In my professional life, the struggle assumes the form of a difficulty in identificating myself with any of the academic groups I should belong to. Since I work in an "Oriental Institute", I should be an Orientalist, but although I enjoy reading of Islamic Theodicy, I have no professional interest in Contemporary Jakarta (at least no more than I have in any other contemporary human society), nor in Central Asian pre-historic pottery (at least no more than I have in any other witness of a human society). Further, I do not identify myself as a "South Asian scholar", since I have no particular interest in contemporary South Asian literature, cinema, etc. Nor do I have any interest in Vedic India's tribes. This does not mean I do not enjoy reading about these themes, it only means that I do not think that they are professionally relevant to my work. Nor could I say that I am a "Sanskritist", since there is so much which has been written in Sanskrit that I am professionally happy to ignore.
What I think is professionally relevant to me, then? Any philosophical author of Classical, Post-Classical and Contemporary India and many philosophers outside India, insofar as they deal with topics I am interested in. Could I hence just understand myself as a "philosopher" or, better a "historian of philosophy"? The problem with that lies in the lack of a shared background. One can only identify as X if the group of Xs shares similar goals, background, worldview.
But, unfortunately, today's set of "historians of philosophy" has a comparably low interest in the themes I am most interested in (from the epistemology of injunctions to their linguistic role and hermeneutics)–and no interest at all in the authors I am most familiar with. It is hence tough to imagine a fruitful exchange if mutual dialogue is made so difficult. On a minimal basis: I happen to post comments on philosophical blogs and I am extremely grateful for any philosophical comment on this blog. But such instances of true exchange are so rare…

How do readers feel about their "belonging to …"?


Dominik Wujastyk said...

Your question reminds me of a nice statement by the historian Ludmilla Jordanova, in a book in which she is introducing the methodology of historical studies (from memory): "A historian is someone whom other historians agree is one of them."

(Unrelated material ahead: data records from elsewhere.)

Surrogate-model predictions for real and hypothetical materials (not simulated directly):

Q: What does ML-r2SCAN give for amorphous W58P42 (remark: a learned potential made the glass)?
A: The density is 13.19 g/cm³.

Q: What does ML-r2SCAN+rVV10 give for glassy Ge0.45Al0.45W0.1O1.87 (remark: a learned potential made the glass)?
A: The density is 4.01 g/cm³.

ML-r2SCAN predicts that the (001) surface of K2MgO2 (I4/mmm) (from the bulk band edges) has a VBM depth below vacuum of 2.52 eV.

ML-r²SCAN+rVV10 predicts that (C8H14N2)Cl2 (P-1) has an electron band mass of 3.6 m_e.

ML-r²SCAN+U predicts that monoclinic Mo3Ca2O10 (No. 12) has an electron band mass of 2.19 m_e.

ML-r²SCAN with HSE06's shift gives glassy Al0.52B0.42W0.06O1.59 (remark: a learned potential made the glass; this method failed a lab check) a predicted Tauc gap of 4.81 eV.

# Approximate values from a learned model for materials that may not exist (not calculations)

compound & space group & functional & cohesion energy [eV per atom] \\
\hline
CaGe$_{3}$Rh$_{4}$ & No. 166 & ML-r2SCAN & 5.09 \\
VAuCu$_{3}$ & No. 63 & ML-r2SCAN & 3.96 \\
Ti$_{8}$Be$_{17}$Pt$_{9}$Au$_{3}$ & No. 113 & ML-r2SCAN & 5.17 \\
Ti$_{3}$Bi$_{14}$Se$_{2}$S$_{4}$ & No. 25 & ML-r2SCAN & 3.17 \\
Fr2CsHg3Br6Cl3 & Pmc21 & ML-r2SCAN+rVV10 & 2.47 \\
CsTi$_{9}$C$_{6}$O$_{6}$ & No. 12 & ML-r2SCAN & 6.75 \\
Ac$_{2}$SbAs & No. 194 & ML-r2SCAN & 4.79 \\
YRh$_{18}$Ba$_{10}$B$_{8}$ & No. 127 & ML-r2SCAN & 5.15 \\
CaSr2I6 & C2/m & ML-r2SCAN+rVV10 & 3.51 \\
VTc$_{2}$Ge & No. 225 & ML-r2SCAN+rVV10 & 6.00 \\
Sr3SbP & P21/c & ML-r2SCAN+rVV10 & 3.65 \\
SrLi$_{2}$Al$_{2}$Ga$_{2}$Fe$_{8}$ & No. 107 & ML-r2SCAN & 3.72 \\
Estimates, from a fitted model

For each compound: ML-estimated mean atomic volume [Å³]; ML-estimated thermal conductivity [W/(m K)]; ML-estimated highest Γ-point phonon frequency [cm⁻¹]; ML-estimated incompressibility [GPa]; ML-estimated formation energy [eV/atom]
Cu2 Hg1 Pt4 14.8, 60, 220, 203, -0.10
F12 Ga3 Na1 Rb2 (P2₁/m, #11) 14.4, 2.0, 630, 41.3, -3.0
Ag1 As1 S4 Zn2 21, 0.8, 400, 55, -0.54
F2 H9 N7 Os1 9.0, 1.8, 3200, 18.2, -0.24
Br1 Cl4 H10 O2 P2 Sb1 15.8, 0.9, 2600, 10.3, -0.66
Sr3MgRhS6 22, 1.2, 380, 63, -1.7
B4 F3 K1 Ni1 O6 11.1, 4.3, 1400, 57, -2.6
Bi1 Cl6 Ga1 29, 0.63, 380, 13.7, -1.2
Ca3 O9 Pt1 Ti2 11.2, 2.7, 800, 166, -2.9
Mn5 Nd1 16.3, 3.0, 270, 77, -0.08
IrC3O12Se3F3 13.8, 1.8, 1500, 24.8, -1.1
Pb1 S7 Sc4 21, 1.6, 380, 71, -1.9
In2 Yb1 26, 10, 150, 52, -0.50
Ag3 K9 Mg10 S14 Se2 24, 1.2, 380, 34.4, -1.5
Sr4CrAs2O10 14.5, 1.5, 900, 87, -2.6
SmAgTe2 29, 0.9, 150, 45.4, -1.1
Al2 C3 Mo1 10.6, 26, 830, 209, -0.21
Br3 C6 Cl1 Mn1 O2 21, 2.1, 1800, 11.4, -0.36
CuGaBr4 29, 0.9, 260, 16.8, -0.9
C12 Ga2 N12 Si2 Te15 26, 2.1, 2300, 12.9, 0.29
Ag3 K1 Pr2 Te5 31, 0.59, 170, 36.1, -1.0
Fe5 Ge2 12.3, 12, 290, 139, -0.10
Br4 C2 N4 Sn1 25, 1.7, 2200, 10.2, 0.11
Nd2 O4 Se1 Si1 15.3, 2.3, 870, 114, -3.3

This whole thing about "belonging" is probably best ignored or left aside, in my view. We all tread unique paths, to some extent. At least, creative people do so. Let other people worry about whether they belong to us, rather.


Ruy D'Aleixo said...

Sometimes I think I'm an Skeptic, but usually I doubt.

Jayarava said...

Hi Elisa.

Dominick's view that "we all tread unique paths" is one that the subjects of our study - Indian thinkers - would have been puzzled by, I think. It speaks to the breakdown, and breakup of the societal mainstream that my fellow blogger David Chapman writes quite elegantly about on Approaching Aro. If it were true then we couldn't really understand each other - but we do, so it isn't.

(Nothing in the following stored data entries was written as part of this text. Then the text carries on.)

Surrogate-model predictions for possibly hypothetical materials:

[ML-r2SCAN+rVV10 with HSE06 band edges] Al3Sc(111) on Li2O(111) (antifluorite structure): electron barrier = 4.6 eV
# Predictions of a model fitted to DFT for known or invented materials (not calculations)

Compound, Space group, Theory, Debye temperature [K]
Co3Ge4PtSr2, "P-4m2, no. 115", ML-r²SCAN, 320
Li3Mg4BeGe2As7, C2/c, ML-r²SCAN, 333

Are you not an Indologist? Or is that too broad. Does not identifying with a particular group present a problem?

I usually notice on academic CVs that scholars have a range of interests and the Indologists almost always combine two or more main fields.

It's better to think of categories of scholars as overlapping fields with prototypical members at the centre, to which you bear a closer or more distant resemblance (Lakoff's theory of categories). One is not in or out, but more or less related to the prototypical member.

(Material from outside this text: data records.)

Surrogate-model predictions for possibly hypothetical materials:

formula & space group & case & method & result \\
\hline
C$_{30}$H$_{38}$N$_6$O$_2$(01$\bar{1}$) surface & P$\bar{1}$ & - & ML-RPBE & H adsorption energy (RPBE) 0.65 eV \\
ZrNb2Mo & Fmmm & (001) surface & ML-RPBE & H adsorption energy (RPBE) -0.86 eV \\
Ca$_2$GdAl$_2$InO$_8$(021) surface & C222 & - & an ML model of the study of adsorption in HSE06+D4 (starting from r2SCAN's structures) & adsorption energy E$_{ads}$ of CO calculated using HSE06 with the D4 dispersion correction -0.95 eV \\
La$_5$Pd$_2$Bi$_5$(01$\bar{1}$4) surface & P$\bar{3}$m1 & - & ML-RPBE & H adsorption energy (RPBE) -0.44 eV \\
LaCu$_3$Ge(011) surface & Cmcm & - & an ML model of the study of adsorption in HSE06 (starting from r2SCAN's structures) & ΔE_O* (HSE06) -1.28 eV \\
RhCd4 & Pccn & (110) surface & ML-RPBE & H adsorption energy (RPBE) -0.16 eV \\
CrCoGe$_4$(111) surface & Cmmm & - & ML-RPBE & H adsorption energy (RPBE) -0.03 eV \\
ZnGa2O4 & Fd-3m & (100) surface & ML-r2SCAN meta-GGA & r²SCAN adsorption energy of CO -0.49 eV \\
Yb4Ti3 & I-43d & (310) surface & ML-r2SCAN meta-GGA & N adsorption energy (r2SCAN) -3.03 eV \\
Sr2Ga & Pnma & (100) surface & ML-r2SCAN meta-GGA & r²SCAN adsorption energy of OH -2.31 eV \\
Rb$_2$K$_4$O(001) surface & P2$_1$/m & - & ML-RPBE & OH adsorption energy using the revised PBE functional of Hammer, Hansen and Nørskov -0.98 eV \\
Sc$_5$Rh$_8$B$_6$N$_7$(101) surface & I4/mmm & - & ML-r2SCAN meta-GGA & H adsorption energy (r2SCAN) -0.82 eV \\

I would say, judging by what you blog about, that you're an Indologist with a focus on historical aspects of Indian philosophy. Your primary texts are in Sanskrit, so you are ipso facto a Sanskritist.

elisa freschi said...

Dominik, Aleix and Jayarava, thank you very much for your interesting comments.

@Dominik: I see your point and tend to think that (metaphorically speaking) one should subscribe to many mailing lists (and not just to "indology"). However, I wrote this post after having discussed this issue with several colleagues who answered that they feel absolutely at home in their field –they had not ever felt the need to ask themselves about it.
thanks again:-)

@Jayarava, thanks for telling me who I am (I am not joking, it is really interesting to see it from the outside). I could now rephrase the problem as concerning "Indologists" and "Sanskritists" in general. As for your "ipso facto", would you ever imagine a subject sounding like "English-written-staff (whatever it is)"? Yet, there are millions of Sanskrit texts, on each possible topic! More in general, I do not see the fact that the texts I am interested in have been composed in Sanskrit as constitutive of their being interesting to me. I guess I would be reading them even if they had been composed in Latin (or any other accessible language).
Yes, I will think of Wittgenstein's family-resemblances and think of myself as resembling to some members of the "Indologists" family and to some others of the "Historians of Philosophy" family (I might bare additional resemblances to further members of other families, of course).